While my surprise in discovering Archivist Wasp to be YA brings some caution to my overall recommendation, I still stand fully behind this novel. It is a gem, a dystopian, bleak gem that will haunt your waking dreams, inspiring you to delve more into the land of fable and nightmares. Nicole Kornher-Stace is a talented writer someone who is now fully on this girl's reading radar.
A light reading pursuit for this, the end of 2015, it is not but powerful it so very much is. Nicole Kornher-Stace has written a nightmarish adventure that follows Wasp, the current Archivist who has successfully fended off yet another Upstart attack, and now having barely healed from the death-match is required to continue her ghostly pursuits. The ghosts are between the world of substance and the world of myth. Death is a land of great unending confusion, a place that seeps out a ghost's memories, eventually leaving a shell that wanders the ages, searching for that which they do not know. Without the Archivist the town would be riddled with ghosts trying to gain substance to their identities, attracted to salt, blood, many rage filled, harming, even killing the living. Without the Archivist's ability to bind a ghost, without the 400 years of recorded observations, Catchkeep's wrath would fall down upon the town.
And it is with this that we follow down the warren tunnels of myth, religion and societal needs, exploring how violence is accepted, why we turn on our very own. I loved this dark tale, the exploration of the living and the dead, the idea that a ghost over time is simply a less complete version of it's living memories. I loved the startling realizations revealed almost reluctantly of the timing and place of this novel. Kornher-Stace dives her readers into a very oppressive world and only over time offers glimpses into what once was and how far in the future we truly are. Not every story you read needs to be so blunt with time and space. There is a definite feeling of mythos to this book; a cautionary tale we one day might find in the annals of our own spiritual fables.

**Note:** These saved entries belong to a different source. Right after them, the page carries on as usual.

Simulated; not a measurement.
{"formula": "In6MoO12", "space_group": "R-3", "property": "surface energy and band edges", "of": {"face": "(0 0 0 1)", "termination": "3 O, with 3 O at 0.51 Å and 3 In at 0.86 Å beneath it as cut"}, "method": {"name": "r²SCAN on a slab, with HSE06 for the band edges that are marked so", "program": "dft", "known_error": "In our tests on ten faces, ionisation energies were on average 0.4 eV off in HSE06 and 0.8 in r²SCAN, and up to 1.1 and 1.7 too low (MgO), and seven faces' affinities 0.3 and 0.4 eV off on average, and up to 0.9 and 1.2; the surface energy is untested."}, "notes": ["The band edges are the crystal's own, and leave out the face's states in the gap.", "The cut breaks 15.3 In–O (2.21 to 2.25 Å) bonds per nm², for the two new faces together.", "The slab is bare and stoichiometric. A learned potential (PET-OMat) chose its cut and starting positions, from which r²SCAN relaxed it, with its middle held. A reconstruction may have been missed.", "The remaining notes are on the crystal's structure and ground state.", "The gap in r²SCAN is typically 20 to 30% too narrow, by our tests."], "values": {"surface_energy_J_per_m2": 0.72, "ionisation_energy_eV": 7.26, "electron_affinity_eV": 4.54, "ionisation_energy_hse06_eV": 8.0, "electron_affinity_hse06_eV": 4.33, "gap_at_face_eV": 2.4, "filled_surface_states_above_valence_top_eV": 0.13, "empty_surface_states_below_conduction_bottom_eV": 0.18, "tensile_surface_stress_averaged_over_directions_N_per_m": 2.8, "outer_atoms_move_out_from_slab_middle_A": {"O": 0.02}}, "structure": {"cell": {"a": 9.508, "c": 8.951}, "sites": [["In", "18f", 0.0336, 0.2497, 0.6445], ["Mo", "3a", 0, 0, 0], ["O", "18f", 0.0172, 0.1768, 0.8814], ["O", "18f", 0.0195, 0.2187, 0.3946]], "relaxed_in": "r²SCAN", "starting_structure": "a calculated one from the Alexandria database", "slab": {"atoms": 114, "thickness_A": 17.9, "surface_cell": {"a": 9.51, "b": 9.51, "gamma": 60.0}}}, "ground_state": {"method": "r²SCAN", "program": "dft", "energy_above_hull_meV_per_atom": 32, "magnetic_order": "none"}, "run_times": {"this_property": ["The learned potential PET-OMat, first guess at the structure, which DFT may not use (19 atoms): 14 s on 4 vCPUs (AMD EPYC).", "The learned potential PET-OMat, screening and relaxations of candidate slabs, 3 runs (at most 128 atoms): from 2.5 min (1 face) to 6.2 min (14 faces) on 16 vCPUs (AMD EPYC), summing to 12 min.", "r²SCAN relaxation in a fixed cell, 6 runs (cell with vacuum): from 14 s (38 atoms, 9 k-points, 5 steps) to 77 s (95 atoms, 6 k-points, 8 steps) on 16 vCPUs (AMD EPYC), summing to 3.6 min.", "r²SCAN single point, 8 runs (cell with vacuum): from 16 s (76 atoms, 4 k-points) to 52 s (95 atoms, 12 k-points) on 16 vCPUs (AMD EPYC), summing to 3.5 min.", "r²SCAN single point, 4 runs: from 14 s (19 atoms, 4×4×4 k-mesh) to 31 s (38 atoms, 4 k-points, cell with vacuum) on 4 vCPUs (AMD EPYC), summing to 86 s.", "r²SCAN single point with band energies, 3 runs (cell with vacuum): from 49 s (114 atoms, 9 k-points, bands at 6 k-points) to 93 s (95 atoms, 12 k-points, bands at 20 k-points) on 16 vCPUs (AMD EPYC), summing to 3.3 min.", "r²SCAN single point with band energies (19 atoms, 54 k-points, bands at 1 k-point): 16 s on 4 vCPUs (AMD EPYC).", "HSE06 single point with band energies (19 atoms, 54 k-points, bands at 3 k-points): 61 s on 16 vCPUs (Intel Xeon).", "HSE06 single point, 3 runs (4 k-points, cell with vacuum): from 3.2 min (38 atoms) to 16 min (76 atoms) on 16 vCPUs (AMD EPYC), summing to 27 min.", "Together these used 14 vCPU-hours.", "These runs were for 3 cuts of its faces together."]}}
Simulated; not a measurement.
{"formula": "Ba2Pd5Cu5", "space_group": "Pmmm", "property": "plasma frequency and Fermi velocity", "method": {"name": "r²SCAN", "program": "The DFT code and BoltzTraP2 26.3.1", "known_error": "In our tests on 28 metals, its plasma frequencies missed the measured ones by 13% in the median and were mostly too high, most of all in the magnets Fe and FeSn, at 1.7 and 2.6 times the measured."}, "notes": ["BoltzTraP2 interpolated the bands from 416 irreducible k-points. The sums over the Fermi surface are at 300 K, without spin–orbit coupling. The plasma frequency is Drude's, unscreened. All electrons are taken to have one mean free path λ, which isn't calculated. Correlations that make electrons heavier are left out."], "values": {"plasma_frequency_eV": 4.16, "rms_fermi_velocity_1e5_m_per_s": 6.65, "resistivity_times_mean_free_path_1e-16_ohm_m2": 19.6, "lowest_plasma_frequency_eV": 3.96, "highest_plasma_frequency_eV": 4.3, "resistivity_times_mean_free_path_along_best_axis_1e-16_ohm_m2": 18.2, "resistivity_times_mean_free_path_along_worst_axis_1e-16_ohm_m2": 20.4}, "structure": {"cell": {"a": 4.242, "b": 5.306, "c": 9.534}, "sites": [["Ba", "1a", 0, 0, 0], ["Ba", "1g", 0, 0.5, 0.5], ["Pd", "1d", 0.5, 0, 0.5], ["Pd", "2q", 0, 0, 0.3162], ["Pd", "2r", 0, 0.5, 0.165], ["Cu", "1f", 0.5, 0.5, 0], ["Cu", "4v", 0.5, 0.2525, 0.2462]], "relaxed_in": "r²SCAN", "starting_structure": "a calculated one from the Alexandria database"}, "ground_state": {"method": "r²SCAN", "program": "dft", "energy_above_hull_meV_per_atom": 73, "magnetic_order": "none"}, "notes_on_the_results": {"notes": ["The plasma frequency is 4.30 eV along b, 4.21 along a and 3.96 along c, with a root mean square of 4.16. On their own k-mesh, these sums have 0.27 states per eV and atom at the Fermi level.", "The resistivity times λ is 18.2 × 10⁻¹⁶ Ω m² along b, 20.3 along a and 20.4 along c, with a harmonic mean of 19.6."]}, "run_times": {"this_property": ["r²SCAN single point with band energies, 5 runs (12 atoms, 210 k-points): from 11 s (bands at 72 k-points) to 60 s (bands at 320 k-points) on 16 vCPUs (Intel Xeon), summing to 2.8 min.", "BoltzTraP2, band interpolation and Boltzmann transport, 3 runs (12 atoms): from 4 s (5 bands, 72 irreducible k-points) to 6 s (6 bands, 416 irreducible k-points) on 4 vCPUs (Intel Xeon), summing to 16 s.", "Together these used 46 vCPU-minutes."]}}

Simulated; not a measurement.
{"formula": "CsTl(SH)2", "space_group": "I4/m", "property": "electric field gradients and quadrupole couplings", "method": {"name": "r²SCAN+rVV10", "program": "dft", "known_error": "In our tests on 74 crystals, 83 quadrupole couplings of various elements lay typically 10% from the measured ones, and within 25% four times in five, though small ones can be far off."}, "notes": ["The gradients are for atoms at rest. Vzz is the tensor's principal value of largest size. A coupling is the size of eQVzz/h, for the isotope's tabulated quadrupole moment Q (Stone, IAEA, INDC(NDS)-0833, 2021).", "Spin–orbit coupling is left out, which can move the gradients at and beside Tl. In our tests it moved some heavy elements' by next to nothing, and Bi's in Bi₂Se₃ by over half.", "We haven't compared a gradient at Tl with measurement, so the known error doesn't cover it.", "Our tests had no ²H.", "The remaining notes are on the crystal's structure and ground state.", "The gap in r²SCAN+rVV10 is typically 20 to 30% too narrow, by our tests.", "With spin–orbit coupling a gap in r²SCAN+rVV10 is usually too narrow, so it needn't be nearer the real one than the gap without."], "structure": {"cell": {"a": 7.736, "c": 9.365}, "sites": [["Cs", "4d", 0, 0.5, 0.25], ["Tl", "4e", 0, 0, 0.1958], ["H", "8h", 0.2402, 0.3963, 0], ["S", "8h", 0.2212, 0.7528, 0]], "relaxed_in": "r²SCAN+rVV10", "starting_structure": "a calculated one, made by putting other elements into a structure from the Materials Project or the Crystallography Open Database and relaxing it with the learned potential PET-OMat"}, "values": {"sites": {"Cs": {"Vzz_1e21_V_per_m2": -3.59, "asymmetry": 0.0, "isotope": "133Cs", "quadrupole_coupling_size_MHz": 0.298, "highest_NQR_line_MHz": 0.064}, "Tl": {"Vzz_1e21_V_per_m2": -2.06, "asymmetry": 0.0}, "H": {"Vzz_1e21_V_per_m2": 2.05, "asymmetry": 0.01, "isotope": "2H", "quadrupole_coupling_size_MHz": 0.142, "highest_NQR_line_MHz": 0.107}, "S": {"Vzz_1e21_V_per_m2": 16.3, "asymmetry": 0.02, "Vzz_axis": "at right angles to c (towards a neighbouring H)", "isotope": "33S", "quadrupole_coupling_size_MHz": 27.3, "highest_NQR_line_MHz": 13.7}}}, "ground_state": {"method": "r²SCAN+rVV10", "program": "dft", "energy_above_hull_meV_per_atom": 14, "magnetic_order": "none"}, "notes_on_the_results": {"notes": ["Among the atoms of S, Vzz lies along 2 different directions.", "By Löwdin's projections, S's p orbital along the axis of Vzz holds 1.19 electrons, and the two across it 1.70 each on average. These counts move charge from anions to cations, so they compare only between sites with like neighbours, and to about 0.03 electron. In our tests such counts followed large changes of a gradient, but not always those of about 10%."]}, "run_times": {"this_property": ["r²SCAN+rVV10 single point with electric field gradients (12 atoms, 5×5×5 k-mesh): 16 s on 4 vCPUs (Intel Xeon).", "r²SCAN+rVV10 single point (12 atoms, 5×5×5 k-mesh): 21 s on 4 vCPUs (Intel Xeon).", "Together these used 2.5 vCPU-minutes."]}}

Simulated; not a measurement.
{"formula": "HfFeIrAl", "space_group": "F-43m", "property": "spin–orbit splittings at the band edges", "method": {"name": "r²SCAN with spin–orbit coupling", "program": "dft", "known_error": "In our tests on 11 semiconductors with no atom heavier than tellurium, r²SCAN's split-off energies were typically 5% under the measured ones (in Carrier and Wei, arXiv:cond-mat/0403409), while its gaps are usually too narrow, and its spin splittings have had only one test against measurement (Sakano et al., arXiv:1205.3005)."}, "notes": ["The bands, and so the gap, were made self-consistent with spin–orbit coupling, with no atom moved.", "Coordinates of k are in the reciprocal axes of the conventional cell.", "The remaining notes are on the crystal's structure and ground state.", "r²SCAN puts the magnetic metals Cr, Fe and Co too low in energy beside many of their compounds, so one that has been made can seem unstable, most of all where that element is among its competing phases.", "In an intermetallic compound, boride, carbide or silicide of a transition metal, the gap in r²SCAN can be too wide as well as too narrow."], "caution": "Some of these results are doubtful; see the notes after them.", "values": {"r²SCAN_gap_without_the_coupling_eV": 0.51, "r²SCAN_gap_with_the_coupling_eV": 0.45, "valence_top_at": "near k = (0.01, 0.01, 0.01)", "conduction_bottom_at": "X", "valence_split_off_energy_eV": 0.19, "valence_spin_splitting_meV": 15, "conduction_spin_splitting_meV": 0, "conduction_spin_splitting_coefficient_α_eV_Å": 0.24}, "structure": {"cell": {"a": 6.146}, "sites": [["Hf", "4a", 0, 0, 0], ["Fe", "4c", 0.25, 0.25, 0.25], ["Ir", "4d", 0.75, 0.75, 0.75], ["Al", "4b", 0.5, 0.5, 0.5]], "relaxed_in": "r²SCAN", "starting_structure": "a calculated one from the Open Quantum Materials Database"}, "ground_state": {"method": "r²SCAN", "program": "dft", "energy_above_hull_meV_per_atom": 50, "magnetic_order": "none"}, "notes_on_the_results": {"notes": ["r²SCAN's gap with the coupling, 0.45 eV, is well under HSE06's with spin–orbit coupling, 1.40, which can make the spin splittings many times too large.", "Without the coupling, the valence edge at Γ is a threefold level. With it, the edge there is fourfold, counting spins, and a twofold level lies 190 meV lower, which is the split-off energy.", "Without the coupling, the conduction edge isn't a threefold level that lies clear of the other bands, so it gets no split-off energy.", "Spins at the valence edge: the band's two branches lie 15 meV apart. The edge lies 0.025 Å⁻¹ from Γ, where time reversal makes them meet, and 6.4 meV higher than the band there. At Γ the level is fourfold, or nearly, so no one linear coefficient describes it. In the directions that were tried, a step of 0.004 Å⁻¹ parts the two levels nearest the gap as an α of up to 0.22 eV Å would, which doesn't count.", "Spins at the conduction edge: the band's two branches lie within 1 meV of each other. Near X they part by 2αk, with a linear coefficient α of 0.24 eV Å across [1 0 0] and next to nothing along it. The spins turn the opposite way to k as k goes round the point, in Dresselhaus's pattern. Their component along any one axis makes up at most 50% of their squared length, with each direction of k weighted by its splitting squared. The points that are equivalent to it, or nearly, have other axes, and over them all the share is 33%. Rashba's pattern makes up 0% of the spins' squared length, with the same weights."]}, "run_times": {"this_property": ["r²SCAN+SOC single point with band energies (4 atoms, 6×6×6 k-mesh, with a search for the band edges over many further k-points): 11 s on 4 vCPUs (AMD EPYC)."]}}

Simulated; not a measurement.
{"formula": "Ba2ZrSe2S2", "space_group": "I4/mmm", "property": "electric field gradients and quadrupole couplings", "method": {"name": "r²SCAN+rVV10", "program": "dft", "known_error": "In our tests on 74 crystals, 83 quadrupole couplings of various elements lay typically 10% from the measured ones, and within 25% four times in five, though small ones can be far off."}, "notes": ["The gradients are for atoms at rest. Vzz is the tensor's principal value of largest size. A coupling is the size of eQVzz/h, for the isotope's tabulated quadrupole moment Q (Stone, IAEA, INDC(NDS)-0833, 2021)."], "caution": "Some of these results are doubtful; see the notes after them.", "values": {"sites": {"Ba": {"Vzz_1e21_V_per_m2": -2.35, "asymmetry": 0.0, "isotope": "137Ba", "quadrupole_coupling_size_MHz": 13.4, "highest_NQR_line_MHz": 6.7}, "Zr": {"Vzz_1e21_V_per_m2": 2.29, "asymmetry": 0.0, "isotope": "91Zr", "quadrupole_coupling_size_MHz": 9.74, "highest_NQR_line_MHz": 2.92}, "Se": {"Vzz_1e21_V_per_m2": -0.042, "asymmetry": 0.0}, "S": {"Vzz_1e21_V_per_m2": -0.54, "asymmetry": 0.96, "Vzz_axis": "along c", "isotope": "33S", "quadrupole_coupling_size_MHz": 0.912, "highest_NQR_line_MHz": 0.522}}}, "structure": {"cell": {"a": 4.973, "c": 16.377}, "sites": [["Ba", "4e", 0, 0, 0.3614], ["Zr", "2a", 0, 0, 0], ["Se", "4e", 0, 0, 0.1654], ["S", "4c", 0, 0.5, 0]], "relaxed_in": "r²SCAN+rVV10", "starting_structure": "a calculated one, made by putting other elements into a structure from the Materials Project or the Crystallography Open Database and relaxing it with the learned potential PET-OMat"}, "ground_state": {"method": "r²SCAN+rVV10", "program": "dft", "energy_above_hull_meV_per_atom": 0, "magnetic_order": "none"}, "notes_on_the_results": {"notes": ["By Löwdin's projections, S's p orbital along the axis of Vzz holds 1.61 electrons, and the two across it 1.57 each on average. These counts move charge from anions to cations, so they compare only between sites with like neighbours, and to about 0.03 electron. In our tests an imbalance of under 0.2 electron followed the gradient poorly.", "Where the asymmetry is near 1, Vzz's sign and axis say little.", "The remaining notes are on the crystal's structure and ground state.", "At its size, the gap in r²SCAN+rVV10 is typically 20 to 40% too narrow, by our tests, and can be under half the real one."]}, "run_times": {"this_property": ["r²SCAN+rVV10 single point with electric field gradients (7 atoms, 243 k-points): 13 s on 4 vCPUs (AMD EPYC).", "r²SCAN+rVV10 single point (7 atoms, 243 k-points): 16 s on 4 vCPUs (AMD EPYC).", "Together these used 1.9 vCPU-minutes."]}}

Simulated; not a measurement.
{"formula": "BeIn2Se4", "space_group": "I-4", "property": "effective masses", "method": {"name": "r²SCAN+rVV10 without spin–orbit coupling or phonons, as the bare bands' conductivity masses, averaged over each edge's carriers at 300 K", "program": "The DFT code and BoltzTraP2 26.3.1", "known_error": "In our tests against HSE06 with spin–orbit coupling, r²SCAN's mean masses were 8% off for the electrons of 12 semiconductors and 13% off for the holes of nine, which were mostly too light."}, "notes": ["A carrier's mass is the harmonic mean over directions.", "The distance to the next band is the least at one k-point, among the states within 0.1 eV of the edge.", "Spin–orbit coupling on its heavy atoms can change the masses markedly.", "Spin–orbit coupling splits a degenerate valence top, and can make the holes' density-of-states mass lighter.", "The remaining notes are on the crystal's structure and ground state.", "The gap in r²SCAN+rVV10 is typically 20 to 30% too narrow, by our tests."], "values": {"electron_mass_mₑ": 0.2, "electron_masses_by_direction_mₑ": {"in the ab plane": 0.18, "along c": 0.26}, "electron_density_of_states_mass_mₑ": 0.19, "effective_density_of_conduction_states_at_300_K_per_cm3": 2.1e+18, "conduction_bottom_at": "Γ", "distance_to_the_next_conduction_band_eV": 0.96, "hole_mass_mₑ": 0.66, "hole_masses_by_direction_mₑ": {"in the ab plane": 0.6, "along c": 0.82}, "hole_density_of_states_mass_mₑ": 1.8, "effective_density_of_valence_states_at_300_K_per_cm3": 6.2e+19, "valence_top_at": "Γ", "distance_to_the_next_valence_band_eV": 0.0}, "structure": {"cell": {"a": 5.555, "c": 11.368}, "sites": [["Be", "2a", 0, 0, 0], ["In", "2b", 0, 0, 0.5], ["In", "2c", 0, 0.5, 0.25], ["Se", "8g", 0.1982, 0.2473, 0.8756]], "relaxed_in": "r²SCAN+rVV10", "starting_structure": "a guess, made by putting other elements into another crystal's structure, and relaxing or resizing it with learned potentials"}, "ground_state": {"method": "r²SCAN+rVV10", "program": "dft", "energy_above_hull_meV_per_atom": 1, "magnetic_order": "none"}, "notes_on_the_results": {"notes": ["Two bands meet at the valence top, to within 5 meV."]}, "run_times": {"this_property": ["r²SCAN+rVV10 single point with band energies (7 atoms, 4×4×4 k-mesh, bands at 49 k-points): 17 s on 4 vCPUs (Intel Xeon).", "r²SCAN+rVV10 single point with band energies, 5 runs (7 atoms, 4×4×4 k-mesh): from 10 s (bands at 320 k-points) to 15 s (bands at 254 k-points) on 16 vCPUs (Intel Xeon), summing to 60 s.", "BoltzTraP2, band interpolation and Boltzmann transport (7 atoms, 4 bands, 789 irreducible k-points): 24 s on 4 vCPUs (AMD EPYC).", "Together these used 19 vCPU-minutes."]}}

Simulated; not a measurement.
{"formula": "MoRh4Pt4", "space_group": "I4/mmm", "property": "optical response and colour of a metal", "method": {"name": "r²SCAN", "program": "dft", "known_error": "In our tests on 21 metals, its reflectance near 633 nm missed the measured one by 4 percentage points in the median, but by 19 to 28 in copper, TiN and AuAl₂, and in an earlier test by 38 in VN."}, "notes": ["The spectrum is that of independent particles, without local fields or spin–orbit coupling. The free electrons' damping isn't calculated, but taken as 0.1 eV. The transitions between bands are smeared by 0.1 eV, and their lifetimes, which would smooth peaks and dips, are left out.", "A reflectance is a flat surface's at normal incidence, and the colour is that of its mirror reflection in daylight. They and ε are means over polarisations. The film is free-standing and has that mean ε, and the sunlight is AM1.5G. The sphere is far smaller than the wavelength, and a value for a range is a mean over photon energy.", "The lowest plasmon is taken as the first energy at which ε₁ rises through zero with an ε₂ under 2, or under 5 if that zero is sharp."], "structure": {"cell": {"a": 8.196, "c": 3.893}, "sites": [["Mo", "2a", 0, 0, 0], ["Rh", "8i", 0.3316, 0, 0], ["Pt", "8h", 0.336, 0.336, 0]], "relaxed_in": "r²SCAN", "starting_structure": "a guess, made by putting other elements into another crystal's structure, and relaxing or resizing it with learned potentials"}, "values": {"unscreened_plasma_energy_of_free_electrons_eV": 5.57, "least_unscreened_plasma_energy_over_polarisations_eV": 5.47, "polarisation_of_plasmon_and_onset": "none, as they are those of the mean ε", "lowest_plasmon_eV": null, "interband_onset_eV": null, "reflectance_percent": {"450 nm": 74, "550 nm": 76, "633 nm": 76, "650 nm": 76}, "permittivity_at_633_nm": {"ε1": -26, "ε2": 42}, "interband_ε2": {"0.5 eV": 119, "0.75 eV": 104, "1 eV": 89, "1.25 eV": 84, "1.5 eV": 69, "2 eV": 41, "3 eV": 19, "5 eV": 4.8}, "plasmonic_quality_−ε1/ε2_at_633_nm": 0.63, "colour_CIELAB": {"L*": 90, "a*": 0, "b*": 2, "C*": 2}, "sunlight_absorbed_by_an_opaque_piece_percent": 23, "daylight_through_a_10_nm_film_percent": 9, "width_of_hyperbolic_range_eV": 0.0, "absorption_of_a_small_sphere_in_water_um2_per_um3": {"400 to 700 nm": 6.9, "700 to 1350 nm": 1.8}, "mean_interband_ε2_from_800_to_2500_nm": 90}, "ground_state": {"method": "r²SCAN", "program": "dft", "energy_above_hull_meV_per_atom": 9, "magnetic_order": "none"}, "notes_on_the_results": {"notes": ["The free electrons' plasma energy is 5.57 eV (5.5 across c and 5.8 along c). The mean ε₁ first rises through zero at 8.80 eV, but with an ε₂ of 2.7 that is too damped to count as a plasmon. With such a loss a zero counts only if its width is under a fifth of its energy, and this one's width is 5.02 eV. The mean ε has no plasmon up to 24 eV.", "The mean ε₂ of the transitions between bands is already over 1 at 0.3 eV, the lowest energy that is looked at, so no onset is given.", "At 633 nm, depending on the polarisation, it reflects 78% across c and 73% along c, a contrast of 5 points.", "The absorption of a small sphere of it in water has no strong, clear peak between 0.5 and 5 eV, but rises to 79 μm² per μm³ by 5 eV. The sphere's plasmon needs ε₁ near −3.5 and a small ε₂."]}, "run_times": {"this_property": ["r²SCAN single point with independent-particle optics (9 atoms, 648 k-points, 167 bands, k·p interpolation between the k-points): 2.2 min on 4 vCPUs (AMD EPYC)."]}}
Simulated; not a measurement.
{"formula": "HfCu6Zn6", "space_group": "Immm", "property": "Bader charges", "method": {"name": "r²SCAN, with Bader's analysis of the density", "program": "our DFT code", "known_error": "In our tests on over 100 crystals, our DFT code's and VASP's mean charges of an element differed by 0.01 e in the median, and by about 0.3 e at most, in perchlorates, where our DFT code's match a calculation with all the electrons."}, "notes": ["Sites are numbered by element in the order of the structure's list, and are given only where an element's atoms differ by 0.05 e or more.", "A Bader charge is not an oxidation state: in a salt it's usually smaller, and in an alloy it also counts how the atoms share the space.", "Our own script averages the atoms' charges, and gives any maximum of the density on a bond between two like atoms of a non-metal or metalloid to those atoms.", "Electrons between the atoms, as in an electride, count as an atom's unless the density has a maximum there.", "The values leave out spin–orbit coupling."], "values": {"mean_charges_e": {"Hf": 1.63, "Cu": -0.28, "Zn": 0.01}, "charges_of_unlike_sites_e": {"Zn1": 0.03, "Zn2": 0.05, "Zn3": -0.06}, "mean_basin_volumes_Å3": {"Hf": 15.1, "Cu": 12.7, "Zn": 13.7}}, "structure": {"cell": {"a": 4.821, "b": 8.415, "c": 8.545}, "sites": [["Hf", "2a", 0, 0, 0], ["Cu", "4h", 0, 0.2807, 0.5], ["Cu", "8k", 0.25, 0.25, 0.25], ["Zn", "4g", 0, 0.3437, 0], ["Zn", "4i", 0, 0, 0.3481], ["Zn", "4j", 0.5, 0, 0.1988]], "relaxed_in": "r²SCAN", "starting_structure": "a calculated one from the Alexandria database"}, "ground_state": {"method": "r²SCAN", "program": "our DFT code", "energy_above_hull_meV_per_atom": 24, "magnetic_order": "none"}, "run_times": {"this_property": ["Our DFT code, r²SCAN single point with Bader charges (13 atoms, 500 k-points): 16 s on 16 vCPUs (AMD EPYC)."]}}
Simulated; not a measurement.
{"formula": "Sm3InS6", "space_group": "Pnnm", "property": "band gap", "method": {"name": "HSE06, without phonons or spin–orbit coupling", "program": "our DFT code", "known_error": "In our tests on six semiconductors with 4f electrons in the core, HSE06's gap was narrower than the measured one, mostly an edge of absorption, by 0.35 eV on average and by up to 0.6."}, "notes": ["Real 4f levels can lie within the gap, and absorb light below it.", "The gap with spin–orbit coupling isn't calculated, since our PAW files with 4f electrons in the core are only scalar-relativistic.", "Spin–orbit coupling, which is left out, may narrow this gap.", "The remaining notes are on the crystal's structure and ground state.", "Sm is calculated as trivalent, with its 4f electrons held in the core, so their moment and levels are left out. Its PAW file is pslibrary's, regenerated with an added f projector that was set by agreement with VASP.", "Sm's empty 4f level may really lie below the conduction band, and narrow the gap."], "caution": "The crystal's structure or ground state is in some doubt; see the notes after the results.", "structure": {"cell": {"a": 13.71, "b": 16.648, "c": 3.918}, "sites": [["Sm", "4g", 0.2482, 0.106, 0], ["Sm", "4g", 0.3111, 0.8539, 0], ["Sm", "4g", 0.4597, 0.2769, 0], ["In", "2a", 0, 0, 0], ["In", "2c", 0, 0.5, 0], ["S", "4g", 0.1114, 0.2528, 0], ["S", "4g", 0.1121, 0.8851, 0], ["S", "4g", 0.182, 0.7135, 0], ["S", "4g", 0.1896, 0.4801, 0], ["S", "4g", 0.4054, 0.5839, 0], ["S", "4g", 0.4794, 0.1034, 0]], "relaxed_in": "r²SCAN", "starting_structure": "a calculated one from the Materials Project"}, "values": {"band_gap_eV": 1.75, "gap_type": "direct", "valence_top_at": "Γ", "conduction_bottom_at": "Γ", "least_direct_gap_eV": 1.75, "band_gap_with_spin_orbit_eV": null}, "ground_state": {"method": "r²SCAN", "program": "our DFT code", "energy_above_hull_meV_per_atom": 0, "band_gap_eV": 1.28, "magnetic_order_without_4f_moments": "none"}, "notes_on_the_results": {"notes": ["The remaining notes are on the crystal's structure and ground state.", "The crystal's relaxation moved far from the starting structure.", "The crystal's relaxation began in space group P2_12_12 with 40 atoms in the primitive cell, and ended within 0.03 Å of the higher symmetry of space group Pnnm."]}, "run_times": {"this_property": ["Our DFT code, HSE06 single point with band energies (40 atoms, 10 k-points, bands at 7 k-points): 9.2 min on 32 vCPUs (AMD EPYC)."]}}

Archivist Wasp is YA, Young Adult, a category that always seems to follow any tale that is violent, dark and with teens the protagonists. Barely myself able to stomach the depth of cruelty found within the pages, I would greatly resist having any of my teen nieces and nephews read it until their maturity matches their ability to see beyond the despair. This is a difficult book, written in a very accessible way, thus creating a conundrum of who the target reader should be. I continue to be surprised by what some children/tweens are reading simply because their vernacular is extensive enough to suss out the plot. An ability to read does not equate the ability to carry the levels of violence found in many of YA books on the shelf.
While my surprise in discovering Archivist Wasp to be YA brings some caution to my overall recommendation, I still stand fully behind this novel. It is a gem, a dystopian, bleak gem that will haunt your waking dreams, inspiring you to delve more into the land of fable and nightmares. Nicole Kornher-Stace is a talented writer someone who is now fully on this girl's reading radar.